While the “super bloom” of wildflowers popping up across the state this spring following an exceptionally wet winter has so far been concentrated in Southern California, the phenomenon is spreading north.
A series of vibrant pictures from the Carrizo Plain National Monument was posted to the U.S. Department of the Interior’s Facebook page, in a post that called the boldly colorful display “simply indescribable.”
“The valley floor has endless expanses of yellows and purples from coreopsis, tidy tips and phacelia, with smaller patches of dozens of other species,” the agency wrote.
The Carrizo Plain National Monument is in southeastern San Luis Obispo County near Soda Lake, about 23 miles east of Taft. It is one of the largest native grasslands that remain in the state.
The Tremblor Range, which borders the monument on the northeast is similarly carpeted with swaths of orange, yellow and purple wildflowers, “like something out of a storybook,” the Interior Department said.
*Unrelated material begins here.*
{"compound": "orthorhombic FeGa₂", "space_group": "Pmmm", "method": "BLYP", "magnetic moment per atom [μ_B/atom]": 0.00}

Mid-March to mid-April is usually the best time for wildflower viewing in the Carrizo Plain, according to the monument’s website, with annual blooms including lupines, goldfields, cream cups, delphinium, blue dicks and poppies, among others.
Those traveling to take in the floral display should be prepared with a full tank of gas, as there are no service stations in the area, officials said.
In addition to its bright spring wildflowers, the Carrizo Plain is known for Painted Rock, a sandstone alcove adorned with images painted by the Chumash people around 4,000 years ago.